Date: 2014-08-23 05:46 pm (UTC)
ghost_lingering: Robin Hood and Little John cross dress and accidentally grope (hey!  watch the goods!)
From: [personal profile] ghost_lingering
About the multiple sources, let me defend your choices some more, because I really don't get people's reactions that it should be about one character or that certain sources don't fit. One of the strengths of the vid is how many women are portrayed. It's not a universal experience -- it can't be as not all women seek out pregnancy and of those that do not all experience infertility/miscarriage -- but it is a broad one and the vid reflects the broadness. For me, Raising Arizona didn't seem weird for several reasons. First because you used Up in the intro to the vid and that signaled to me that not only was this a multifandom vid, but it was a vid that was going to draw on a wide variety of sources, some of which would be unexpected. And second because there is a kind of grim humor to using Raising Arizona that works really well. Raising Arizona is a comedy, of course, and my first thought upon seeing it in the vid was that you were trying to keep the vid from being too dark in a "if you don't laugh you're going to cry" kind of way. But of course she IS crying; she's not laughing. So clearly even if the film is a comedy, it's one that is based on her very real pain. They might play that pain as being over the top, but the inclusion of it here signals that there is still truth in it and it should be taken seriously. Which is why BSG following Raising Arizona works so well for me; at this point you've clearly signaled that these might be very different sources that don't necessarily look like Real Life on the surface, but the emotional undercurrents within the stories ring true. Which is how comedy and sci-fi should always be, imo -- emotionally relevant and true even if the settings and situations are not.

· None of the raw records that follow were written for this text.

SrSmMnO4 [No. 107] by r2SCAN+U → cell volume per atom 13.0 Å³ per atom
B5AsP4(301) slab [No. 82] by r2SCAN+rVV10 (remark: may be polar) → surface energy γ 2.37 J m⁻²
LiY7Cu15TaO32 [P1] by r2SCAN+U → shear elastic modulus 73 GPa, E-modulus 192 GPa
HfPt5Ga [No. 123] by r2SCAN → total magnetic moment per atom 0.00 μ_B/atom
Cs3Sc8Hf4O8N8 [R-3m] by r2SCAN+rVV10 → cell volume per atom 13.9 Å³ per atom
lithium borocarbide [No. 194], gap: HSE06, wavelength: 589, thickness: 500 by r2SCAN → calculated Kane energy at the minimum direct band gap 7.71 eV
palmierite-type Ba3Nb2O8 [R-3m] by PBEsol → E_f -2.96 eV per atom
HfNi3 [No. 139] by r2SCAN → cell volume per atom 12.6 Å³ per atom
B3AsP2(110) slab [No. 36] by r2SCAN → surface energy γ 1.52 J m⁻²
Fe7Co2(11-21) slab [No. 164] by r2SCAN → surface energy γ 2.79 J m⁻²
Eu4ZrN4(0001) slab [No. 166] by r2SCAN → workfunction 3.15 eV
In3Si4S3 [No. 164], H at an interstitial site by r2SCAN+rVV10, against HSE06's band edges → donor transition level below the conduction band minimum 0.47 eV, acceptor charge transition level referenced to the VBM 1.08 eV, ionization energy of the deepest defect level, measured from the nearer band edge 0.47 eV, formation energy of interstitial H⁺ with the Fermi level at the valence band maximum 0.57 eV
Cr3Au2Si6(001) slab [No. 71], alternative termination, non-spin-polarized by r2SCAN → workfunction 4.94 eV
LiZn4Ga [P21/m] by r2SCAN+rVV10 → E_f -0.11 eV per atom
LiSbO3 [R-3] by r2SCAN → calculated density 5.19 g/cm3, ΔE vs. competing phases 30 meV/atom
CaCu3(02-21) slab [No. 166] by r2SCAN → surface energy γ 1.04 J m⁻²
Nb11WB12 [No. 38] by r2SCAN → E_f -0.82 eV per atom
AgZn3AlTeS4 [P1] by HSE06 → calculated minimum direct energy gap 2.93 eV, calculated band gap in the presence of spin-orbit coupling 2.86 eV
Mg13Cu15Be5(0001) slab [No. 156] by r2SCAN → surface energy γ 0.87 J m⁻²
α-quartz germanium(IV) oxide by r2SCAN+rVV10 → calculated density 4.39 g/cm3, atomisation energy per atom 5.05 eV per atom [observed: density 4.228 g/cm³ (α-quartz type, 298 K), cohesive energy 4.9094 eV per atom (hexagonal, 0 K)]
magnesium orthovanadate [No. 14] by r2SCAN+U → calculated density 2.88 g/cm3, ΔE vs. competing phases 33 meV/atom [observed: Mg3V2O8 (orthorhombic, Cmce): density 3.473 g/cm³ (calculated crystallographic density)]
CoPt5P [P4/mmm] by r2SCAN → calculated density 16.97 g/cm3, ΔE vs. competing phases -13 meV/atom, atomisation energy per atom 5.52 eV per atom, DOS at E_F 0.43 per eV per atom
GeSiTe2Se2 [No. 5] by r2SCAN+rVV10 → total magnetic moment per atom 0.00 μ_B/atom
CoNi3Pd2 [C2/m] by r2SCAN → shear elastic modulus 70 GPa, E-modulus 186 GPa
Simulation summary

When AlCu (C2/m) is measured, the volume is 14.03 Å³/atom (diffraction). PET-OMAD-S (machine-learned potential) predicts that AlCu (P4/mmm) has a volume of 13.0 Å³/atom.
r2SCAN meta-GGA gives Al3Lu (#221) (lattice parameters set to ScAl3 values) a resistivity at 300 K of 5.4 μΩ cm.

Also, having read your notes on the vid, it made sense to me that you would pick sources that were relevant and resonant with you and your experience, even if they didn't exactly seem like bedfellows on the surface. For that reason alone your choices in media worked for me far more than some more fandom-based multifandom vids, which I often watch and think "But you missed this movie and this TV show and I hate this other thing you included and this one fandom doesn't fit and -- !!!"

(ETA: Wait I want to clarify that I wrote this comment before I watched "Fembots" just now and you included all of the fandoms I wanted you to include in "Fembots", crisis averted, not talking about your other vid with this comment, promise!!!)

Personally, I also find that, intended or not, the multifannishness of the vid has some subtle media critiques embedded in it. In some of these sources the infertility/miscarriage/pregnancy plotlines are used as either easy go-tos for angst or as set up for wacky hijinks to come. I don't think the vid reaches any conclusions about this, but it suggests further examination and questioning, which I appreciate.
Edited Date: 2014-08-23 06:05 pm (UTC)

(no subject)

Date: 2014-08-28 03:18 am (UTC)
burnishedvictory: (Shelter - <3 - hug)
From: [personal profile] burnishedvictory
This vid is amazing, and I really don't have words for it. Thank you for making it.

(no subject)

Date: 2014-09-19 01:17 pm (UTC)
From: (Anonymous)
This made me cry. Thank you for sharing what you've gone through. Thank you for sharing it in a way that someone like me, who has no experience of this, can begin to understand. thank you.

(no subject)

Date: 2015-07-29 06:35 am (UTC)
shallowness: bright flowers in vase against green background (flowers that remind me of Layla)
From: [personal profile] shallowness
I have tears in my eyes. Thank you for crafting and sharing this vid.